Hence the italics :wink:

…So what you want to do is create an input on each node (or one global one, it’ll automatically start one on each Graylog node), and distribute your logs across all inputs…

hmm interesting…
I am using GORK pattern for Nginx Log, and will filter if match with regex pattern HTTP/*.* in Extractor.

If there’s one thing @benvanstaveren has taught me, is to always first regex against the exact start of a line. That will cut down unneeded processing greatly.

1 Like

lul…
what a funny developer in my company
Producing logs exactly trash logs… I told them, "dude, pls just collect response > 400 and > 500 nginx and some 3XX collected to Graylog.
Somebody said, “bro, we need care for 200 response”
OMG -_-
I can’t do anything. speechless

1 Like

They have a point, perhaps, but then you should tell them that their 200 responses will be purged after a day or so. Let’s make some assumptions here:

1: You have an “NGINX” stream that will get all the logs from NGINX routed to it
2: You create 2 more streams, called “NGINX 200” and “NGINX 300+”, each with their own index set (so you can tweak the retention policies)
3: Attach a pipeline to the NGINX stream where you can check the status, e.g. set up a rule that checks if status == 200, and then does a route_to_stream call to put the message in NGINX 200 stream, and a remove_from_stream call that removes it from the NGINX stream.
4: Do the #3 again except check it for statuses > 300.

But that’s like, advanced Graylogging :slight_smile:

Or just tell your devs like… mas dev, gak ada kapasitasnya, pelan-pelan saja… or something.

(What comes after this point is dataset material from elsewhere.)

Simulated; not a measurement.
{"material": "amorphous SiO₂/largely crystalline HfO₂ with an oxide layer of 75% Li and 25% Ta", "family": "dipole layers between amorphous silica and largely crystalline hafnia", "design": {"dopant": "Ta", "codopant": "Li", "share": 75}, "added_cations_1e14_per_cm2": {"Li": 5.44, "Ta": 1.81}, "method": "Learned potentials made this structure. NEP89 quenched the two films, and PET-MAD relaxed them, and then, with every mass set to 25 u, melted the middle of the stack at 5000 K, held it at 3200 K for 4.5 ps, cooled it to 1400 K in 9 ps and then to 100 K, and relaxed it. r²SCAN at 500 eV (PAW, Γ point, dipole correction) then relaxed it for up to 12 steps, towards 0.12 eV/Å. Atoms tagged 0 stayed where the potentials put them, and those tagged 2 moved as one body. The undoped stacks' and crystalline oxides' values were calculated beforehand in the DFT code, with the same PAW files. A threshold shift is the vacuum step of a blank, which is the same stack with a layer of HfO₂, less this stack's.", "check_against_measurements": "This method missed its check: for six elements, differences between mean shifts were 0.32 V off, where 0.25 was allowed and predicting no change gives 0.44. That supports a large change's direction, and not its size. The other quantities are unchecked. No measured shift was compared for Li.", "limits": "There is no silicon channel, gate metal or fixed charge, and the layer was put at the interface by hand. The potentials have no explicit long-range electrostatics. PET-MAD's energies favour large dipoles more than r²SCAN's do, so it probably exaggerates differences between layers. The slab's free faces can set its gap. The melt's height is fixed by an assumed volume for each oxide, which the added thickness mostly repeats.", "note": "This is one small glass. Its step scatters from glass to glass by 0.6 to 1.2 V, depending on the layer, so only the mean of many is a prediction. A state's shares are as the DFT code divides it among the atoms, and another division would give other shares.", "zero_of_the_shifts": "The blank only adds HfO₂ to HfO₂, which should shift nothing, yet its vacuum step lies 0.26 ± 0.05 V from that of the stack with no layer, for an unknown cause. So the zero of these shifts is unsure by about that much, and those from the blank were mostly more negative than the measured ones.", "threshold_shift_of_all_cells_V": {"mean": -0.899, "standard_error": 0.077, "cells": 127, "mean_from_the_stack_with_no_layer": -0.644}, "r2SCAN": {"vacuum_step_hafnia_less_silica_eV": -0.882, "slab_gap_eV": 4.05, "highest_filled_state_shares": {"O": 0.93, "Si": 0.0, "Hf": 0.06, "Ta": 0.0, "Li": 0.0}, "lowest_empty_state_shares": {"O": 0.36, "Si": 0.02, "Hf": 0.04, "Ta": 0.57, "Li": 0.02}, "threshold_shift_V": -0.484, "largest_force_left_eV_per_angstrom": 0.101, "dopants": {"Li": {"effective_coordination_number": 2.98, "oxygen_bond_angstrom": 1.986, "share_of_its_oxygens_on_Si": 0.71, "share_of_its_oxygens_on_Hf": 0.43}, "Ta": {"effective_coordination_number": 4.46, "oxygen_bond_angstrom": 1.921, "share_of_its_oxygens_on_Si": 0.33, "share_of_its_oxygens_on_Hf": 0.33}}, "Si_O_Si_bridges": 42, "oxygens_on_one_Si": 12, "O_O_bonds": 0}, "structure_from_the_learned_potentials": {"cell_angstrom": [10.5, 10.5, 28.0], "elements": "O O O O O Si Si O Si Si Si Si O O O O O O Si O O O Si O Si Si O Si Si O O O O O O Si O O O O Si O O O O Si Si Si O O O Si Si Si O O O O O O O Si O O O Si O O Si Si O O Hf O O O Hf Hf O O O O Hf O O Hf O O Hf O Hf O O O Hf O O O O O Hf Hf O O O O O O O Hf O O O O O O O Hf Hf Hf Hf O O O O O Hf O O Hf Hf O O Hf Hf O O Hf Hf O Hf Hf O O Ta O Li O O Li Li O O Li Li Ta Li O O O", "tags": "0001110111010010110000111011001110100011000101001010110000100111100011111221121121211121112222111222211222222112111211222111222222121121121112211111111111111111", "positions_angstrom": [[0.65, 7.372, 8.634], [7.923, 1.244, 8.862], [8.606, 9.774, 5.849], [0.11, 3.505, 12.447], [0.797, 9.411, 10.473], [6.586, 6.806, 9.921], [7.054, 9.508, 6.292], [4.982, 6.726, 9.754], [8.125, 2.833, 9.213], [6.023, 4.131, 11.134], [3.577, 5.791, 7.224], [3.077, 7.678, 12.138], [9.646, 9.429, 8.157], [1.666, 3.479, 5.297], [6.81, 8.27, 10.565], [0.365, 2.667, 7.395], [0.507, 1.295, 11.255], [2.844, 6.354, 11.21], [6.63, 6.561, 7.027], [2.725, 1.775, 6.919], [2.504, 6.864, 6.625], [7.392, 6.573, 8.472], [2.018, 4.759, 15.669], [8.542, 1.901, 12.327], [6.915, 9.046, 11.998], [6.426, 0.661, 8.6], [5.306, 0.337, 9.737], [9.822, 2.386, 11.564], [10.016, 9.482, 6.589], [9.395, 3.806, 5.525], [9.438, 3.069, 10.11], [6.927, 5.572, 10.992], [3.867, 8.737, 11.169], [0.58, 0.2, 6.406], [5.74, 10.264, 12.078], [1.262, 1.297, 7.409], [8.175, 3.65, 7.838], [7.003, 2.709, 5.598], [6.764, 3.147, 10.052], [4.502, 4.37, 10.571], [0.353, 3.848, 6.249], [1.536, 0.612, 8.837], [5.041, 6.431, 7.316], [3.044, 0.561, 11.037], [3.737, 4.37, 6.478], [5.502, 7.376, 14.191], [5.783, 1.675, 5.908], [3.136, 2.977, 5.913], [8.408, 9.581, 12.137], [4.432, 2.27, 5.18], [10.423, 0.239, 16.809], [7.929, 3.869, 6.251], [3.754, 5.705, 10.04], [1.528, 0.405, 10.425], [6.676, 9.743, 7.865], [6.801, 7.912, 6.122], [5.627, 1.62, 7.542], [6.175, 0.134, 5.466], [5.525, 8.319, 15.51], [0.434, 5.36, 6.865], [0.163, 8.031, 6.172], [10.319, 8.528, 9.379], [9.508, 7.827, 10.568], [6.007, 3.434, 12.545], [4.047, 7.359, 13.415], [0.928, 6.899, 7.078], [2.892, 5.455, 8.656], [7.207, 5.324, 6.14], [4.467, 10.229, 10.982], [10.325, 3.829, 14.005], [1.064, 4.873, 14.334], [8.237, 9.012, 16.626], [10.191, 2.493, 17.23], [1.509, 0.148, 20.807], [10.254, 8.253, 22.817], [5.115, 3.693, 17.291], [7.57, 4.957, 15.4], [3.256, 1.564, 21.29], [5.089, 6.369, 17.242], [10.17, 3.863, 18.91], [6.758, 0.194, 22.762], [1.61, 1.849, 17.402], [10.254, 6.813, 21.293], [6.976, 9.326, 18.825], [7.947, 6.314, 16.888], [8.544, 5.269, 18.66], [5.005, 7.927, 21.003], [2.2, 9.131, 17.435], [1.293, 0.005, 18.508], [3.115, 3.589, 15.59], [5.006, 9.4, 22.392], [8.517, 5.399, 20.807], [3.256, 0.195, 22.763], [8.503, 7.925, 21.005], [3.488, 2.491, 17.375], [3.376, 1.041, 19.055], [8.528, 3.886, 17.023], [6.752, 8.253, 22.82], [5.005, 2.679, 21.0], [6.757, 5.444, 22.762], [5.006, 4.15, 22.39], [1.267, 5.045, 18.811], [10.148, 1.362, 19.13], [10.259, 5.444, 22.767], [3.256, 5.445, 22.765], [3.257, 8.255, 22.818], [8.517, 0.147, 20.807], [1.508, 5.397, 20.808], [10.258, 0.193, 22.765], [6.61, 7.825, 17.462], [10.169, 2.632, 15.078], [8.506, 2.676, 21.005], [3.056, 6.57, 19.026], [10.296, 9.265, 19.01], [7.553, 0.432, 14.679], [1.505, 7.926, 21.006], [6.718, 3.199, 15.364], [3.329, 7.555, 17.31], [3.254, 6.815, 21.292], [6.753, 6.814, 21.293], [1.506, 9.4, 22.392], [6.868, 4.062, 18.947], [6.742, 1.381, 19.155], [10.112, 9.558, 14.106], [5.011, 0.152, 20.807], [10.258, 3.003, 22.814], [8.506, 9.399, 22.392], [6.754, 3.004, 22.816], [1.509, 2.676, 21.003], [1.508, 4.149, 22.392], [8.74, 10.336, 18.676], [3.258, 3.004, 22.817], [5.152, 1.139, 17.006], [5.044, 5.076, 18.728], [6.755, 1.566, 21.291], [10.278, 6.413, 19.096], [6.599, 7.975, 13.15], [8.509, 4.149, 22.392], [5.212, 0.043, 18.752], [6.798, 6.606, 19.173], [6.82, 2.618, 17.43], [10.257, 1.563, 21.29], [5.007, 5.4, 20.806], [3.136, 3.984, 18.743], [10.115, 8.611, 12.382], [0.957, 4.41, 16.862], [8.596, 5.734, 12.315], [2.468, 6.301, 15.93], [9.684, 7.059, 13.111], [5.175, 3.814, 14.248], [0.962, 6.806, 14.099], [5.998, 5.858, 14.504], [1.62, 8.132, 12.688], [5.924, 10.319, 15.414], [7.853, 2.2, 14.08], [9.043, 10.269, 15.52], [6.767, 1.68, 11.995], [8.352, 1.275, 17.069], [8.918, 4.684, 13.997], [4.781, 8.796, 17.951]]}, "structure_after_r2SCAN": {"cell_angstrom": [10.5, 10.5, 28.0], "elements": "O O O O O Si Si O Si Si Si Si O O O O O O Si O O O Si O Si Si O Si Si O O O O O O Si O O O O Si O O O O Si Si Si O O O Si Si Si O O O O O O O Si O O O Si O O Si Si O O Hf O O O Hf Hf O O O O Hf O O Hf O O Hf O Hf O O O Hf O O O O O Hf Hf O O O O O O O Hf O O O O O O O Hf Hf Hf Hf O O O O O Hf O O Hf Hf O O Hf Hf O O Hf Hf O Hf Hf O O Ta O Li O O Li Li O O Li Li Ta Li O O O", "tags": "0001110111010010110000111011001110100011000101001010110000100111100011111221121121211121112222111222211222222112111211222111222222121121121112211111111111111111", "positions_angstrom": [[0.65, 7.372, 8.634], [7.923, 1.244, 8.862], [8.606, 9.774, 5.849], [0.175, 3.588, 12.35], [0.786, 9.432, 10.45], [6.566, 6.844, 9.899], [7.054, 9.508, 6.292], [4.964, 6.759, 9.742], [8.138, 2.834, 9.21], [6.049, 4.173, 11.128], [3.577, 5.791, 7.224], [3.059, 7.752, 12.085], [9.646, 9.429, 8.157], [1.666, 3.479, 5.297], [6.801, 8.34, 10.46], [0.365, 2.667, 7.395], [0.496, 1.292, 11.274], [2.842, 6.387, 11.212], [6.63, 6.561, 7.027], [2.725, 1.775, 6.919], [2.504, 6.864, 6.625], [7.392, 6.573, 8.472], [1.936, 5.011, 15.56], [8.558, 2.035, 12.288], [6.921, 9.105, 11.896], [6.426, 0.661, 8.6], [5.289, 0.365, 9.716], [9.855, 2.45, 11.522], [10.016, 9.482, 6.589], [9.395, 3.806, 5.525], [9.495, 3.062, 10.036], [6.924, 5.631, 10.982], [3.822, 8.773, 11.055], [0.58, 0.2, 6.406], [5.704, 10.272, 12.05], [1.262, 1.297, 7.409], [8.175, 3.65, 7.838], [7.003, 2.709, 5.598], [6.796, 3.192, 10.051], [4.523, 4.402, 10.567], [0.353, 3.848, 6.249], [1.536, 0.612, 8.837], [5.041, 6.431, 7.316], [3.031, 0.604, 11.039], [3.737, 4.37, 6.478], [5.53, 7.511, 14.081], [5.783, 1.675, 5.908], [3.136, 2.977, 5.913], [8.387, 9.708, 12.026], [4.432, 2.27, 5.18], [10.378, 0.53, 16.694], [7.929, 3.869, 6.251], [3.752, 5.724, 10.043], [1.521, 0.426, 10.424], [6.676, 9.743, 7.865], [6.801, 7.912, 6.122], [5.627, 1.62, 7.542], [6.175, 0.134, 5.466], [5.633, 8.536, 15.324], [0.434, 5.36, 6.865], [0.163, 8.031, 6.172], [10.305, 8.518, 9.388], [9.504, 7.837, 10.594], [6.024, 3.478, 12.54], [4.061, 7.521, 13.349], [0.928, 6.899, 7.078], [2.892, 5.455, 8.656], [7.207, 5.324, 6.14], [4.441, 10.259, 10.948], [10.299, 4.006, 13.863], [1.004, 5.081, 14.211], [8.221, 9.262, 16.502], [10.133, 2.752, 17.12], [1.419, 0.426, 20.679], [10.163, 8.531, 22.689], [5.057, 3.962, 17.191], [7.595, 5.162, 15.27], [3.166, 1.842, 21.163], [4.982, 6.653, 17.112], [10.106, 4.136, 18.818], [6.668, 0.472, 22.634], [1.546, 2.135, 17.307], [10.164, 7.091, 21.166], [6.879, 9.582, 18.673], [7.866, 6.555, 16.75], [8.476, 5.544, 18.537], [4.915, 8.205, 20.876], [2.118, 9.403, 17.371], [1.212, 0.286, 18.407], [3.051, 3.859, 15.5], [4.916, 9.678, 22.264], [8.426, 5.677, 20.68], [3.165, 0.473, 22.636], [8.412, 8.203, 20.878], [3.424, 2.77, 17.277], [3.302, 1.318, 18.939], [8.487, 4.145, 16.921], [6.662, 8.531, 22.692], [4.915, 2.956, 20.872], [6.667, 5.721, 22.635], [4.916, 4.428, 22.263], [1.183, 5.306, 18.701], [10.046, 1.641, 19.002], [10.168, 5.722, 22.639], [3.166, 5.723, 22.637], [3.166, 8.533, 22.69], [8.427, 0.425, 20.68], [1.418, 5.675, 20.68], [10.168, 0.471, 22.637], [6.546, 8.088, 17.301], [10.105, 2.843, 14.97], [8.416, 2.954, 20.877], [2.969, 6.866, 18.912], [10.208, 9.548, 18.905], [7.49, 0.667, 14.539], [1.415, 8.204, 20.879], [6.7, 3.439, 15.28], [3.23, 7.818, 17.202], [3.164, 7.093, 21.165], [6.663, 7.092, 21.166], [1.416, 9.678, 22.265], [6.81, 4.331, 18.831], [6.66, 1.632, 19.03], [10.097, 9.845, 14.006], [4.92, 0.429, 20.679], [10.168, 3.281, 22.687], [8.416, 9.677, 22.265], [6.664, 3.282, 22.688], [1.418, 2.954, 20.876], [1.418, 4.427, 22.264], [8.649, 10.604, 18.567], [3.168, 3.282, 22.689], [5.084, 1.413, 16.887], [4.99, 5.362, 18.603], [6.665, 1.844, 21.164], [10.194, 6.683, 18.967], [6.658, 7.969, 12.996], [8.419, 4.427, 22.264], [5.128, 0.294, 18.615], [6.7, 6.874, 19.033], [6.754, 2.882, 17.329], [10.167, 1.84, 21.163], [4.917, 5.678, 20.678], [3.063, 4.273, 18.624], [10.117, 8.795, 12.378], [0.865, 4.669, 16.742], [8.632, 6.04, 12.193], [2.349, 6.571, 15.804], [9.672, 7.298, 13.208], [5.155, 4.028, 14.201], [0.968, 7.027, 14.108], [5.95, 5.988, 14.443], [1.623, 8.243, 12.655], [5.844, 10.584, 15.28], [7.81, 2.468, 13.995], [8.982, 10.554, 15.419], [6.774, 1.699, 12.058], [8.277, 1.519, 16.928], [8.884, 4.841, 13.795], [4.706, 9.106, 17.68]]}, "run_times": ["melt and quench of 2 cells with the learned potential PET-MAD, 64 runs (160 atoms): 2,686 to 5,239 s each on 4 vCPUs (AMD EPYC, Intel Xeon).", "r²SCAN relaxation, 127 runs (160 atoms): 99 to 911 s each on 16 vCPUs (AMD EPYC, Intel Xeon).", "HSE06 single point, 3 runs (160 atoms): 622 to 738 s each on 16 vCPUs (Intel Xeon)."]}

That might work :smiley:

2 Likes

Don’t forget, you can also anchor against the end of a line :wink: Even better is regexes that anchor on both sides - those tend to be real fast :smiley:

2 Likes

Yeah man, that’s unduly advance :slight_smile:
Even i am not covering yet all graylog features like you bro

I can’t imagine if my company is using Scalyr or other paid log management services LOL
5TB OMG rip…

Or just tell your devs like… mas dev, gak ada kapasitasnya, pelan-pelan saja… or something. That might work

wait, r u indonesian ?

Aduh! No, he’s Belanda like me :slight_smile: But he’s had waaaaay more exposure to Indonesia than me; but that’s his story to tell :blush:

But seriously… if you’re looking at 5TB of logging every day, you’re going to have to get creative with multiple streams, indices and retention times pretty fast. You can’t afford to just pile it all and save it for later.

1 Like